The winners and losers from the second Puerto Rico gubernatorial debate

by Sep 15, 2016Elections0 comments

As the 2016 campaign enters the home stretch, Puerto Rico has now had two gubernatorial debates, first on Wapa, and last night on Telemundo. These events, as with national ones, are highly scrutinized, but also subjectively characterized by the different political factions. For this reason, here at Pasquines we have stayed away from the “who won the debate” narrative, believing it to be a fallacy of no consequence.

That said, and inspired by The Washington Post’s The Fix blog, we have come to believe there is some merit to evaluating the performance of the candidates, so here are this writer’s impressions of the candidates.

 

The winners

(in no particular order)

Alexandra Lúgaro

In the first debate, independent candidate Alexandra Lúgaro’s performance ended up being underwhelming, outshined by Manuel Cidre’s sheer pragmatism and Maria de Lourdes Santiago’s flawless delivery. She learned from that first performance, and tonight delivered a particularly good execution, both in terms of substance and style.

 

Ricardo Rosselló

The New Progressive Party candidate struggled in his first general election debate, with what could be seen as an overly rehearsed and unnatural delivery of his points, perceived at times as robotic. Like Lúgaro, Rosselló learned and improved on his execution, delivering a much more natural and confident performance, accentuated by his proposals. While it wasn’t a dazzling, game-changing display of debating skills, truth is, Rosselló doesn’t need it. The status quo in the race favors him, after several polls place him at the top of the six way race. By merely having an ok debate, and with no one else outshining the others by a significant margin, Rosselló might be the candidate that has the best night.

 

The losers

David Bernier

The Popular Democratic Party’s candidate seemed to have a slight shift in tone, with less combative answers. Granted, the very structured and strict format allowed for even less confrontation between candidates than before, save for the one question Bernier asked Rosselló. It was in this question that Bernier had his biggest misstep of the night: a very predictable question based on the oft-repeated attack on Rosselló that he will fire public workers.

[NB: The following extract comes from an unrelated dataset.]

the step from (H₂O)₁₂ to (H₂O)₁₃, by the means of about 16 searches of each. Without them, it's that of one molecule in the continuum, at 55.34 mol/L.", "properties": "Charges, spins and Wiberg's bond orders are of ωB97M-V's orbitals in SMD, in intrinsic atomic orbitals that are built on the free atoms' Hartree–Fock orbitals. The frontier levels are that calculation's too, where the lowest empty one is often a diffuse state, and the dipole is about the centre of mass.", "tests": "Of 210 species that were searched again with twice the starts, 7 came out over 14 kJ/mol lower with outer waters, which is 2.5 powers of ten in a constant, and 5 as much higher. The largest fall was 20 kJ/mol. Of 893 searches of outer waters on ions that had several, 4 ended over 25 kJ/mol above another. Such a stray is left out, but wouldn't be noticed in a complex with a ligand, which has only one. In 91 reactions with no outer waters, ωB97M-V/def2-QZVPPD was 3.0 kJ/mol from the main method on average (4.7% of their free energies' mean size). In 91 reactions with no outer waters, ωB97M-V by Psi4 was 0.9 kJ/mol from the main method on average (1.4% of their free energies' mean size).", "runs": "The runs below include those on rival forms, whose warnings needn't apply to the forms that are used."}, "results": [{"model": "with 12 outer waters", "equation": "[Mo(H₂O)₆]³⁺ + Cl⁻ ⇌ [MoCl(H₂O)₅]²⁺ + H₂O", "known_error": "Against 287 binding constants that were measured, or follow from measured constants, ωB97M-V's values with 12 outer waters were 1.8 powers of ten off on average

Rosselló was evidently prepared for this question, and Bernier was not able to make him look bad. On that note, Bernier needs a home-run in these debates, if the momentum in the race is to shift at all, and last night, he fell short of that again.

 

Maria de Lourdes Santiago

As a senator and politician used to public life, the Puerto Rican Independence Party’s candidate usually delivers perfectly delivered statements that drive home her points. Last night however, there were instances where she stumbled and came off as off her game. Don’t expect any memes to come out from her performance last night. As a distant third place in the race, Santiago would need an unmistakably superior performance that distinguishes her, not only among the other five candidates, but among the usual PIP candidates. As of right now, it seems like it’s a race for third place between her and the other independent and minor party candidates, and she might lose.

 

Debates in Puerto Rico

If national presidential primary are too chaotic, Puerto Rican debates fail on the overly structured sense. While you can understand the attempt to have order when there are six candidates on stage, the very short turns, and inability for candidates to confront each other, and lack of moderators who follow up when questions are not answered is frustrating to say the least. The debate was overall, a snooze fest with no memorable moments, despite all the hype about it being a new format. The only chance for a real debate, came when candidates were, by random selection, asked to ask another a question. But the potential of the move was eliminated since the candidate asking the question had not chance to follow up. In short, once again, we have less debate, more of two hours of candidates repeating their stump speeches in 30 and 60 minute clips. We can do better. There was also criticism on social media because, on this debate, as on the last, there was no sign language interpreter on screen.

 

You’ll notice Manuel Cidre and Rafael Bernabé are not in this list. That’s because neither of their performances was good or bad enough to likely have any impact. As far as the race is concerned they remain stagnant, even in a race that is likely to be unaffected by this debate.

We will have a few more debates for the gubernatorial race, with one of them again on Telemundo in late October.